Like life generally, I believe the soul of a person is a work of art. And you can no more perfect a person than you can perfect a song or piece of art. The value is in the enjoyment of it, whether that’s creating it or experiencing it. I feel like it’s best visualized in how unique and cool I find my siblings to all be. But we’ve all got some pretty crazy perfectionistic tendencies.

Me (24) and my dope siblings at my sister’s wedding, youngest to oldest.
I believe that rest and relaxation are just as valuable and important as work and productivity. But it is extremely difficult for me to feel peaceful when I relax or rest. I learned to feel “anxious” about finding the “right” things to do. I don’t think that’s healthy. The benefits of work and productivity are obvious, we don’t need to add some unachievable weight of eternal damnation to them. I don’t believe human’s need to be taught that working hard and doing good things for others will win them invisible spiritual favor and reward from deity. I think we have a built in desire to create things and to care for each other.
Being shamed into working hard or caring for others only poisons the well of motivation. I have felt that very viscerally as I’ve left the church and many people have randomly dropped off treats at our home in attempts to reactivate us. Whatever genuine care there is, which I’m sure there is some, it is soured by knowing that the church tells them that their salvation depends to some degree on their attempts to fulfill their callings and reactivate us through missionary work. It really sucks to feel you have to be kind or work hard for any other reason than that we care about ourselves and we care about others.
Isolation
The final theme I want to speak to is how isolation in the church obscures the ubiquity of suffering caused by its teachings. That same isolation promotes ignorance to alternative ways of living and thinking that may bring peace and joy.
Isolation from self
One disturbing tenant of Mormonism is that of learning to set one’s genuine thoughts and discernment aside in favor of obedience to authority. The following is a quote shared by a church leader in a general conference quoting the prophet from when the leader was a boy.
My boy, you always keep your eye on the President of the Church, and if he ever tells you to do anything, and it is wrong, and you do it, the Lord will bless you for it.” Then with a twinkle in his eye, he said, “But you don’t need to worry. The Lord will never let his mouthpiece lead the people astray.” [In Conference Report, October 1960, p. 78]

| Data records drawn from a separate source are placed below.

Relaxed structures from a DFT study of cyclo[C(CH2CH3)CH(O)CHCHCHCH] adsorbed on Ru(10-15)

They can include metastable forms and reference structures, such as a clean host or a free molecule. Learned potentials proposed many of the starting structures, and made any amorphous part.

A slab (C8H10ORu80), relaxed in rev-vdW-DF2 with the first 40 atoms held:
99
Lattice="12.5651 0 0 -1.1695 10.7792 0 0 0 25" pbc="T T F"
Ru 6.883 0.747 6
Ru 6.591 3.442 6
Ru 6.299 6.136 6
Ru 6.006 8.831 6
Ru 0.308 0.034 6.134
Ru 0.016 2.728 6.134
Ru -0.276 5.423 6.134
Ru -0.569 8.118 6.134
Ru 4.544 1.856 6.803
Ru 4.252 4.551 6.803
Ru 3.96 7.246 6.803
Ru 3.667 9.941 6.803
Ru 10.535 1.143 6.937
Ru 10.242 3.838 6.937
Ru 9.95 6.533 6.937
Ru 9.657 9.227 6.937
Ru 2.498 0.271 7.607
Ru 2.205 2.966 7.607
Ru 1.913 5.661 7.607
Ru 1.621 8.355 7.607
Ru 8.196 2.252 7.741
Ru 7.903 4.947 7.741
Ru 7.611 7.642 7.741
Ru 7.318 10.337 7.741
Ru 0.159 1.381 8.411
Ru -0.134 4.075 8.411
Ru -0.426 6.77 8.411
Ru -0.718 9.465 8.411
Ru 6.149 0.667 8.544
Ru 5.857 3.362 8.544
Ru 5.564 6.057 8.544
Ru 5.272 8.752 8.544
Ru 10.385 2.49 9.214
Ru 10.092 5.185 9.214
Ru 9.8 7.88 9.214
Ru 9.508 10.574 9.214
Ru 3.81 1.777 9.348
Ru 3.518 4.471 9.348
Ru 3.225 7.166 9.348
Ru 2.933 9.861 9.348
Ru 8.345 0.905 10.007
Ru 8.049 3.592 10.005
Ru 7.754 6.297 10.002
Ru 7.484 8.986 10.012
Ru 1.765 0.188 10.118
Ru 1.48 2.885 10.118
Ru 1.177 5.577 10.116
Ru 0.891 8.273 10.122
Ru 6.006 2.013 10.794
Ru 5.701 4.705 10.797
Ru 5.416 7.395 10.794
Ru 5.127 10.102 10.806
Ru 11.97 1.304 10.94
Ru 11.4 6.698 10.935
Ru 11.096 9.386 10.94
Ru 11.681 4.002 10.955
Ru 3.919 0.423 11.638
Ru 3.638 3.124 11.648
Ru 3.341 5.81 11.64
Ru 3.052 8.515 11.646
Ru 9.625 2.395 11.729
Ru 9.345 5.083 11.689
Ru 8.745 10.511 11.728
Ru 9.015 7.79 11.81
Ru 1.57 1.547 12.323
Ru 1.315 4.206 12.324
Ru 1.036 6.914 12.321
Ru 0.721 9.614 12.323
Ru 7.549 0.83 12.477
Ru 7.242 3.499 12.467
Ru 6.983 6.216 12.495
Ru 6.648 8.929 12.466
Ru 11.905 2.651 13.085
Ru 11.34 8.05 13.113
Ru 11.008 10.757 13.092
Ru 5.308 1.941 13.23
Ru 5.021 4.64 13.232
Ru 11.559 5.348 13.151
Ru 4.692 7.338 13.231
Ru 4.42 10.029 13.237
O 8.324 7.272 13.757
H 9.013 4.658 14.466
C 9.79 5.428 14.547
C 9.234 6.818 14.787
H 8.952 9.54 14.944
C 10.303 7.88 14.998
H -1.076 10.455 15.062
C 11.006 5.042 15.205
C 11.652 7.448 15.241
C -0.552 6.04 15.306
H 11.172 4.025 15.575
C 9.75 9.158 15.605
H 0.435 5.775 15.688
H 8.59 6.762 15.696
H -0.195 8.155 15.666
C 10.758 10.262 15.902
H 11.429 0.43 16.146
H 9.243 8.888 16.555
H 11.431 10.003 16.735

A slab (C8H10ORu80), relaxed in rev-vdW-DF2 with the first 40 atoms held:
99
Lattice="12.5651 0 0 -1.1695 10.7792 0 0 0 25" pbc="T T F"
Ru 6.883 0.747 6
Ru 6.591 3.442 6
Ru 6.299 6.136 6
Ru 6.006 8.831 6
Ru 0.308 0.034 6.134
Ru 0.016 2.728 6.134
Ru -0.276 5.423 6.134
Ru -0.569 8.118 6.134
Ru 4.544 1.856 6.803
Ru 4.252 4.551 6.803
Ru 3.96 7.246 6.803
Ru 3.667 9.941 6.803
Ru 10.535 1.143 6.937
Ru 10.242 3.838 6.937
Ru 9.95 6.533 6.937
Ru 9.657 9.227 6.937
Ru 2.498 0.271 7.607
Ru 2.205 2.966 7.607
Ru 1.913 5.661 7.607
Ru 1.621 8.355 7.607
Ru 8.196 2.252 7.741
Ru 7.903 4.947 7.741
Ru 7.611 7.642 7.741
Ru 7.318 10.337 7.741
Ru 0.159 1.381 8.411
Ru -0.134 4.075 8.411
Ru -0.426 6.77 8.411
Ru -0.718 9.465 8.411
Ru 6.149 0.667 8.544
Ru 5.857 3.362 8.544
Ru 5.564 6.057 8.544
Ru 5.272 8.752 8.544
Ru 10.385 2.49 9.214
Ru 10.092 5.185 9.214
Ru 9.8 7.88 9.214
Ru 9.508 10.574 9.214
Ru 3.81 1.777 9.348
Ru 3.518 4.471 9.348
Ru 3.225 7.166 9.348
Ru 2.933 9.861 9.348
Ru 8.341 0.897 10.005
Ru 8.046 3.602 10.001
Ru 7.775 6.292 10.011
Ru 7.469 8.99 10.007
Ru 1.771 0.19 10.119
Ru 1.471 2.881 10.116
Ru 1.184 5.577 10.121
Ru 0.889 8.274 10.119
Ru 5.994 2.01 10.798
Ru 5.709 4.701 10.794
Ru 5.42 7.408 10.807
Ru 5.13 10.098 10.794
Ru 11.694 3.998 10.932
Ru 11.385 6.693 10.93
Ru 11.091 9.382 10.946
Ru 11.972 1.309 10.956
Ru 3.929 0.429 11.649
Ru 3.634 3.115 11.641
Ru 3.344 5.82 11.646
Ru 3.043 8.508 11.639
Ru 9.636 2.389 11.69
Ru 9.04 7.816 11.725
Ru 8.748 10.483 11.731
Ru 9.307 5.094 11.803
Ru 1.606 1.51 12.326
Ru 1.33 4.216 12.319
Ru 1.012 6.927 12.322
Ru 0.688 9.625 12.329
Ru 7.537 0.805 12.468
Ru 7.278 3.524 12.494
Ru 6.942 6.232 12.466
Ru 6.671 8.916 12.477
Ru 11.637 5.359 13.089
Ru 11.293 8.055 13.098
Ru 11.024 10.731 13.091
Ru 5.313 1.945 13.232
Ru 11.843 2.656 13.159
Ru 4.984 4.642 13.231
Ru 4.714 7.334 13.238
Ru 4.431 10.026 13.229
O 8.61 4.612 13.757
H 9.305 2.019 14.512
C 10.083 2.789 14.577
C 9.528 4.186 14.793
H 9.236 6.892 14.914
C 10.611 5.241 14.955
C 11.305 2.41 15.227
C 11.958 4.814 15.222
H 10.937 7.367 15.216
C -0.25 3.406 15.309
C 10.15 6.596 15.454
H 11.471 1.4 15.61
H 0.102 5.536 15.639
H 0.738 3.143 15.689
H 8.892 4.148 15.707
C 9.912 6.655 16.969
H 9.132 5.939 17.266
H 9.578 7.658 17.27
H 10.829 6.411 17.526

A slab (C8H10ORu80), relaxed in rev-vdW-DF2 with the first 40 atoms held:
99
Lattice="12.5651 0 0 -1.1695 10.7792 0 0 0 25" pbc="T T F"
Ru 6.883 0.747 6
Ru 6.591 3.442 6
Ru 6.299 6.136 6
Ru 6.006 8.831 6
Ru 0.308 0.034 6.134
Ru 0.016 2.728 6.134
Ru -0.276 5.423 6.134
Ru -0.569 8.118 6.134
Ru 4.544 1.856 6.803
Ru 4.252 4.551 6.803
Ru 3.96 7.246 6.803
Ru 3.667 9.941 6.803
Ru 10.535 1.143 6.937
Ru 10.242 3.838 6.937
Ru 9.95 6.533 6.937
Ru 9.657 9.227 6.937
Ru 2.498 0.271 7.607
Ru 2.205 2.966 7.607
Ru 1.913 5.661 7.607
Ru 1.621 8.355 7.607
Ru 8.196 2.252 7.741
Ru 7.903 4.947 7.741
Ru 7.611 7.642 7.741
Ru 7.318 10.337 7.741
Ru 0.159 1.381 8.411
Ru -0.134 4.075 8.411
Ru -0.426 6.77 8.411
Ru -0.718 9.465 8.411
Ru 6.149 0.667 8.544
Ru 5.857 3.362 8.544
Ru 5.564 6.057 8.544
Ru 5.272 8.752 8.544
Ru 10.385 2.49 9.214
Ru 10.092 5.185 9.214
Ru 9.8 7.88 9.214
Ru 9.508 10.574 9.214
Ru 3.81 1.777 9.348
Ru 3.518 4.471 9.348
Ru 3.225 7.166 9.348
Ru 2.933 9.861 9.348
Ru 8.342 0.904 10.004
Ru 8.052 3.601 10.014
Ru 7.764 6.297 10.004
Ru 7.466 8.991 10.005
Ru 1.77 0.191 10.112
Ru 1.479 2.89 10.114
Ru 1.184 5.583 10.111
Ru 0.883 8.273 10.108
Ru 6.001 2.016 10.797
Ru 5.714 4.71 10.798
Ru 5.421 7.408 10.796
Ru 5.123 10.106 10.767
Ru 11.967 1.298 10.94
Ru 11.677 3.991 10.934
Ru 11.386 6.688 10.93
Ru 11.094 9.387 10.935
Ru 3.925 0.439 11.632
Ru 3.631 3.118 11.64
Ru 3.023 8.486 11.623
Ru 9.638 2.413 11.712
Ru 9.329 5.103 11.748
Ru 3.34 5.81 11.66
Ru 9.051 7.793 11.737
Ru 8.776 10.497 11.702
Ru 1.578 1.535 12.321
Ru 1.286 4.235 12.323
Ru 0.989 6.921 12.326
Ru 0.709 9.618 12.318
Ru 7.256 3.537 12.467
Ru 6.975 6.202 12.46
Ru 6.677 8.911 12.493
Ru 7.562 0.832 12.567
Ru 11.901 2.656 13.09
Ru 11.583 5.346 13.078
Ru 11.299 8.043 13.077
Ru 11.043 10.739 13.089
Ru 5.018 4.66 13.221
Ru 4.697 7.289 13.234
Ru 4.338 9.961 13.237
Ru 5.255 1.943 13.27
H 8.605 10.595 14.369
H 9.646 2.232 14.46
C 7.511 10.513 14.464
C 6.981 9.179 14.635
C 7.956 0.937 14.748
H 7.676 8.388 14.931
H 8.183 3.074 14.986
C 5.58 9.068 15.022
O 5.737 1.857 15.136
C 8.777 2.153 15.148
C 4.796 10.238 15.284
H 5.238 8.094 15.421
C 6.627 0.806 15.502
H 3.856 10.105 15.835
H 6.818 0.94 16.591
C 9.291 2.114 16.593
H 9.872 1.198 16.779
H 9.947 2.976 16.782
H 8.471 2.154 17.324

A slab (C8H10ORu80), relaxed in rev-vdW-DF2 with the first 40 atoms held:
99
Lattice="12.5651 0 0 -1.1695 10.7792 0 0 0 25" pbc="T T F"
Ru 6.883 0.747 6
Ru 6.591 3.442 6
Ru 6.299 6.136 6
Ru 6.006 8.831 6
Ru 0.308 0.034 6.134
Ru 0.016 2.728 6.134
Ru -0.276 5.423 6.134
Ru -0.569 8.118 6.134
Ru 4.544 1.856 6.803
Ru 4.252 4.551 6.803
Ru 3.96 7.246 6.803
Ru 3.667 9.941 6.803
Ru 10.535 1.143 6.937
Ru 10.242 3.838 6.937
Ru 9.95 6.533 6.937
Ru 9.657 9.227 6.937
Ru 2.498 0.271 7.607
Ru 2.205 2.966 7.607
Ru 1.913 5.661 7.607
Ru 1.621 8.355 7.607
Ru 8.196 2.252 7.741
Ru 7.903 4.947 7.741
Ru 7.611 7.642 7.741
Ru 7.318 10.337 7.741
Ru 0.159 1.381 8.411
Ru -0.134 4.075 8.411
Ru -0.426 6.77 8.411
Ru -0.718 9.465 8.411
Ru 6.149 0.667 8.544
Ru 5.857 3.362 8.544
Ru 5.564 6.057 8.544
Ru 5.272 8.752 8.544
Ru 10.385 2.49 9.214
Ru 10.092 5.185 9.214
Ru 9.8 7.88 9.214
Ru 9.508 10.574 9.214
Ru 3.81 1.777 9.348
Ru 3.518 4.471 9.348
Ru 3.225 7.166 9.348
Ru 2.933 9.861 9.348
Ru 8.343 0.905 10.004
Ru 8.046 3.6 10.01
Ru 7.763 6.292 10.011
Ru 7.471 8.992 10.007
Ru 1.765 0.198 10.127
Ru 1.466 2.882 10.139
Ru 1.182 5.579 10.12
Ru 0.894 8.275 10.123
Ru 5.995 2.004 10.796
Ru 5.697 4.719 10.801
Ru 5.421 7.405 10.788
Ru 5.13 10.099 10.788
Ru 11.967 1.272 10.904
Ru 11.662 4.016 10.903
Ru 11.379 6.703 10.927
Ru 11.084 9.373 10.932
Ru 3.932 0.439 11.636
Ru 3.633 3.119 11.582
Ru 3.046 8.509 11.641
Ru 3.343 5.809 11.65
Ru 9.046 7.802 11.741
Ru 8.755 10.486 11.745
Ru 9.601 2.403 11.764
Ru 9.32 5.106 11.76
Ru 0.99 6.947 12.318
Ru 0.703 9.595 12.32
Ru 1.596 1.508 12.418
Ru 1.291 4.247 12.387
Ru 7.546 0.825 12.475
Ru 7.264 3.51 12.467
Ru 6.957 6.203 12.473
Ru 6.666 8.905 12.468
Ru 11.724 2.643 13.044
Ru 11.535 5.405 13.088
Ru 11.308 8.043 13.079
Ru 10.962 10.674 13.093
Ru 4.73 7.323 13.216
Ru 4.443 10.025 13.214
Ru 5.31 1.932 13.266
Ru 4.995 4.651 13.275
C 2.193 1.66 14.549
O 4.19 3.159 14.529
C 1.957 4.182 14.457
H 3.938 0.38 14.736
C 0.749 1.611 14.721
C 0.541 4.071 14.706
H 2.401 5.158 14.692
H 1.225 10.31 14.778
C 2.808 3.013 14.917
C -0.06 2.783 14.994
C 2.903 0.447 15.143
H 0.347 0.648 15.107
H 0.009 4.977 15.069
H 11.653 2.712 15.677
H 2.852 3.066 16.031
C 2.965 0.429 16.673
H 2.229 10.259 17.02
H 1.962 0.526 17.119
H 3.593 1.243 17.065

A slab (C8H10ORu80), relaxed in rev-vdW-DF2 with the first 40 atoms held:
99
Lattice="12.5651 0 0 -1.1695 10.7792 0 0 0 25" pbc="T T F"
Ru 6.883 0.747 6
Ru 6.591 3.442 6
Ru 6.299 6.136 6
Ru 6.006 8.831 6
Ru 0.308 0.034 6.134
Ru 0.016 2.728 6.134
Ru -0.276 5.423 6.134
Ru -0.569 8.118 6.134
Ru 4.544 1.856 6.803
Ru 4.252 4.551 6.803
Ru 3.96 7.246 6.803
Ru 3.667 9.941 6.803
Ru 10.535 1.143 6.937
Ru 10.242 3.838 6.937
Ru 9.95 6.533 6.937
Ru 9.657 9.227 6.937
Ru 2.498 0.271 7.607
Ru 2.205 2.966 7.607
Ru 1.913 5.661 7.607
Ru 1.621 8.355 7.607
Ru 8.196 2.252 7.741
Ru 7.903 4.947 7.741
Ru 7.611 7.642 7.741
Ru 7.318 10.337 7.741
Ru 0.159 1.381 8.411
Ru -0.134 4.075 8.411
Ru -0.426 6.77 8.411
Ru -0.718 9.465 8.411
Ru 6.149 0.667 8.544
Ru 5.857 3.362 8.544
Ru 5.564 6.057 8.544
Ru 5.272 8.752 8.544
Ru 10.385 2.49 9.214
Ru 10.092 5.185 9.214
Ru 9.8 7.88 9.214
Ru 9.508 10.574 9.214
Ru 3.81 1.777 9.348
Ru 3.518 4.471 9.348
Ru 3.225 7.166 9.348
Ru 2.933 9.861 9.348
Ru 8.364 0.915 10.015
Ru 8.046 3.595 9.997
Ru 7.754 6.303 10.001
Ru 7.468 8.993 10.007
Ru 1.767 0.193 10.116
Ru 1.474 2.887 10.122
Ru 1.178 5.583 10.118
Ru 0.892 8.273 10.117
Ru 5.997 2.024 10.797
Ru 5.699 4.712 10.804
Ru 5.419 7.41 10.799
Ru 5.129 10.098 10.805
Ru 11.967 1.296 10.933
Ru 11.697 3.995 10.935
Ru 11.089 9.379 10.938
Ru 11.387 6.679 10.955
Ru 3.922 0.425 11.646
Ru 3.631 3.122 11.64
Ru 3.344 5.817 11.647
Ru 3.045 8.509 11.637
Ru 9.347 5.12 11.671
Ru 9.046 7.809 11.717
Ru 8.75 10.476 11.741
Ru 9.595 2.423 11.829
Ru 1.594 1.522 12.324
Ru 1.329 4.248 12.322
Ru 1.01 6.947 12.325
Ru 0.695 9.61 12.322
Ru 7.531 0.793 12.468
Ru 7.273 3.511 12.489
Ru 6.957 6.224 12.471
Ru 6.667 8.903 12.478
Ru 11.923 2.641 13.096
Ru 11.316 8.061 13.09
Ru 11.011 10.712 13.079
Ru 5.281 1.93 13.233
Ru 5.003 4.625 13.233
Ru 11.521 5.339 13.164
Ru 4.719 7.331 13.233
Ru 4.42 10.019 13.236
O 8.842 2.876 13.775
H 7.933 5.57 14.338
C 9.954 4.921 14.776
H 9.059 6.873 14.776
C 9.655 3.418 14.855
C 10.894 2.558 14.967
C 8.773 5.839 15.03
C 12.184 3.124 15.22
H 10.699 1.534 15.302
C -0.22 4.563 15.266
C 11.206 5.402 15.297
H 0.752 4.972 15.549
H 0.421 2.504 15.626
H 9.013 3.256 15.748
H 11.279 6.416 15.704
C 8.223 5.779 16.459
H 7.411 6.512 16.576
H 7.812 4.788 16.702
H 9.008 6.013 17.195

This doctrine of never questioning church leaders, even when your feelings are at odds with the leaders, is the perfect example of teaching people to ignore and subvert their natural sense of right and wrong. And in turn, their self-confidence and self-trust. Thereby, you are distanced / isolated from your authentic feelings and thoughts.
The church’s general stance toward a person’s conscience is that it should be followed, except when it is in conflict with the church. The unspoken doctrine is that the church should never be in conflict with one’s conscience. But if it is, a person should follow the church. The token follow-up offered to members with divergent thinking is, “Do not worry, …
The Lord will never let his mouthpiece lead the people astray.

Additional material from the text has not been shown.